Resting at Sarradets
Having rested, we began the trip down to Gavarnie. The snow, which had caused so much consternation, soon disappeared, replaced by a broad stone trail. We met a young Frenchman coming up the trail to Sarradets, and said hello. He asked where we hailed from and was visibly surprised to find that we were Americans. The day turned darker as we continued down, and when we finally trudged into Gavarnie, it was almost night. We found a place to stay, showered, and went to bed. I think we were too tired to eat, and very sore to boot. I wanted out of those soggy canvas shoes much more than food.
The next morning we arose late to find the clouds parting. Sitting on a cafe terrace, we enjoyed café au lait, croissants, and a magnificent view of the cirque.
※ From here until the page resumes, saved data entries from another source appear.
{"formula": "Mg2RhSi(11-20)", "sg": "P63/mmc, hexagonal", "case": "10.4 Å film", "xc": "DFT (PBEsol)", "average DOS within approximately ±0.2 eV of the Fermi level [states/eV per atom]": 0.390}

Simulation summary

Formula & Case & Functional & Remark & Adsorption energy (negative if bound) [eV] \\
\hline
HF adsorbed on α-cristobalite SiO2(101) with 4.9 Cl per nm² & coverage 0.61 per nm², intact & r2SCAN+rVV10 & not checked against measurements & -0.28 \\
MoCl5 on AlN(0001), top Al atoms three-quarters NH2-terminated and one-quarter NH3-terminated & molecular adsorption, coverage 1.00 nm⁻² & RPBE-D3//r2SCAN+rVV10 & not checked against measurements; the gap nearly closes, so it's sensitive to the cell and method; the slab has an unscreened polarization field; at best metastable, as a reacted form is lower in r2SCAN+rVV10 & -0.75 \\
H2Se adsorbed on Ir(111), with a quarter layer of O in fcc hollows (2×2) & coverage 0.98 per nm², intact & r2SCAN+rVV10 & not checked against measurements & -1.55 \\
(3-dimethylaminopropyl)dimethylindium adsorbed on bare bixbyite In2O3(111) & molecular adsorption, coverage 0.56 nm⁻² & rev-vdW-DF2//r2SCAN+rVV10 & not checked against measurements; partly dissociated, with a bond stretched by over 18%; electrons probably enter the slab's conduction band, so it's sensitive to the cell and method; a lower structure may have been missed & -2.81 \\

DFT results

GGA-PBEsol gives PdAgZnIn (No. 216) a C44 of 49.86 GPa and a Poisson's ratio (Hill) of 0.421.

r²SCAN gives Va_{O}^0 in Ba2SrMgO (No. 123) (30-atom cell) a DOS within ~0.4 eV of E_F of 0.819 states/eV per atom.

HSE predicts that Br substituting for Cl in a sheet of LiO2Cl (1 in 8) has a ΔE_sub of 0.27 eV.

LDA predicts that a (11-20)-oriented surface of PdS (No. 194) (5.4 Å film) has a work function of 5.39 eV.

OFR2 gives Zr_{Ti} (14-fold site) in Ti3Mo2Ni (No. 123) (16.7% Zr) a DOS within ~0.4 eV of E_F of 1.110 states/eV per atom.

r²SCAN gives Ga_{Ge} (site 3 of 3) in Co7NiSiGe3 (No. 6) (1 in 6) (remark: doubtful: it includes the strain energy of another functional's geometry) a ΔE_sub of 0.04 eV.

GGA-PBEsol predicts that IrIn (C2/m) has a cell volume per atom of 18.0 Å^3/atom.

r2SCAN+SOC gives Ba2Pt4InSn (No. 164) a cell volume per atom of 26.0 Å^3/atom.

PET-OMat-S (machine-learned potential) predicts that V2RhGa (No. 139) has a lowest q = 0 optical phonon frequency ν_opt (minus sign if imaginary) of 141.5 cm⁻¹.

r²SCAN predicts that Sb_{Mg} in MgCN2 (No. 194) (1 in 18) has a total magnetic moment per cell of 1 μB and a largest atomic spin magnetic moment of 0.312 μB.

GGA-PBEsol gives the (11-20) surface of VCoSi (P63mc) (3.9 Å film) a DOS within ~0.2 eV of E_F of 1.049 states/eV per atom.

LDA predicts that a (100)-oriented surface of Sr2Sb (No. 139) (9.9 Å film) has a theoretical band-gap energy of 0.00 eV.

LDA predicts that VPd3Cu2 (No. 123) has a DOS within ~0.2 eV of E_F of 0.811 states/eV per atom.

r2SCAN+SOC predicts that Bi_{Sn} (site 1 of 3) in Ba2MgAg3Sn4 (No. 21) (1 in 12) has a DOS within ~0.4 eV of E_F of 0.403 states/eV per atom.

r2SCAN+SOC gives ZrRh5Al4 (No. 123) a theoretical band-gap energy of 0.00 eV.

optB88-vdW gives Au4Ag3CdIn (Cm) a DOS within ~0.4 eV of E_F of 0.304 states/eV per atom.

r2SCAN+SOC predicts that Sr2ZrMnO6 (No. 225) (remark: not the ground state) has a largest atomic spin magnetic moment of 2.752 μB and a maximum absolute m_orb over all atomic sites of 0.018 μB.

HSE predicts that Si_{Sn} in Mg2SnGeN4 (No. 31) (1 in 4) has a ΔE_sub of -2.83 eV.

GGA-PBEsol gives Va_{Ni}^0 (site 1 of 3) in Y2Ni4Ge3Si (No. 115) (30-atom cell, from the pure elements) a formation energy E_f of 1.33 eV.

r²SCAN gives a (010)-oriented surface of BaSr5O6 (No. 12) (16.5 Å film) a theoretical band-gap energy of 2.12 eV.

HISS predicts that a freestanding sheet of ScOCl (No. 59) (2 layers) has a VBM depth below vacuum of 9.93 eV.

r²SCAN predicts that W_{Nb} in LiNbCl6 (No. 148) (1 in 4) has a lattice constant a of 6.217 Å, a lattice constant c of 16.93 Å, an average distance from the impurity site to the 6 nearest atoms of 2.333 Å and a ΔV_atom/V_atom of -0.696 %.

HSE predicts that Bi_{P} (site 2 of 2) in Nb2AsP (No. 5) (1 in 9) (remark: doubtful: it includes the strain energy of another functional's geometry) has a ΔE_sub of 3.66 eV.

HISS gives HgZnSeTe (No. 156) a theoretical band-gap energy of 0.42 eV.

GGA-PBEsol predicts that a (11-20)-oriented surface of BaAlSnH (No. 156) (4.6 Å film) has an electron affinity of 3.37 eV.

LDA predicts that a (11-20)-oriented surface of RbMnVCl6 (No. 149) (9.5 Å film) has a net magnetization of 0.78 μ_B/atom.

LDA gives Va_{Ta}^0 (next to 4 S and 2 Se) in Ta3MoS6Se2 (No. 44) (24-atom cell) a DOS within ~0.4 eV of E_F of 0.624 states/eV per atom.

GGA-PBEsol gives Gadox (Gd2O2S) a cell volume per atom of 16.6 Å^3/atom. Experimentally, it has a volume of 17.12 Å³/atom (diffraction).

r²SCAN predicts that W_{Ti} in ScTiIrCo (No. 216) (1 in 8) has a DOS within ~0.4 eV of E_F of 0.437 states/eV per atom, a spin polarisation of the electronic states near the Fermi level of 57.57 %, a total magnetic moment per cell of 9.812 μB and a largest atomic spin magnetic moment of 1.575 μB.

GGA-PBEsol predicts that Sr4CaBi2O2 (No. 123) has a polycrystalline shear wave velocity of 2.229 km s⁻¹ and a Debye temperature from elastic constants of 244.4 K.

BEEF-vdW predicts that a (110)-oriented surface of In4HgTe3 (No. 13) (11.1 Å film) (remark: doubtful: it includes the strain energy of another functional's geometry) has a surface energy σ of 0.26 J/m^2.

GGA-PBEsol predicts that a (001)-oriented surface of InAl8 (No. 139) (8.0 Å film) has a work function of 4.27 eV.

A rock wall rising thousands of feet, with a myriad of small waterfalls, the cirque has the highest waterfall in Europe. Victor Hugo described it as a coliseum, and, enclosed on three sides, it resembles an amphitheater. During the last ice ages, huge mountain glaciers occupied the cirque and hollowed it out. Layered strata form ledges and collect snow, and the snow provides horizontal banding that contrasts with the vertical walls adding contrast to the overall effect.
Since it was cloudy and dark, I took no pictures on the way down, but I have a couple from 1965 that give an idea of the trail and show the cirque from a different angle.
Gavarnie, August 1965
The beginning of the trail to Sarradets, in Gavarnie
If I were to do this trip today, I think I would return to Torla on foot via Bujaruelo, or a more scenic route. I’d also be dressed for the trip. But that summer we were just happy to have arrived, and still tired. After eating we hitched down the valley. We wanted to get to Pau, but hitchhiking wasn’t easy and we only got as far as Lourdes. With nothing else to do and stuck for the night, we poked around the souvenir shops and went to a Truffeau movie, Mississippi Mermaid. The next day we bussed to Pau to catch the train to Spain. Picking up our belongings, we traveled back to Morocco, stopping in Madrid to get my boots at the Atocha Hotel. My big adventures were over till the next Peace Corps summer, the subject of yet another blog post.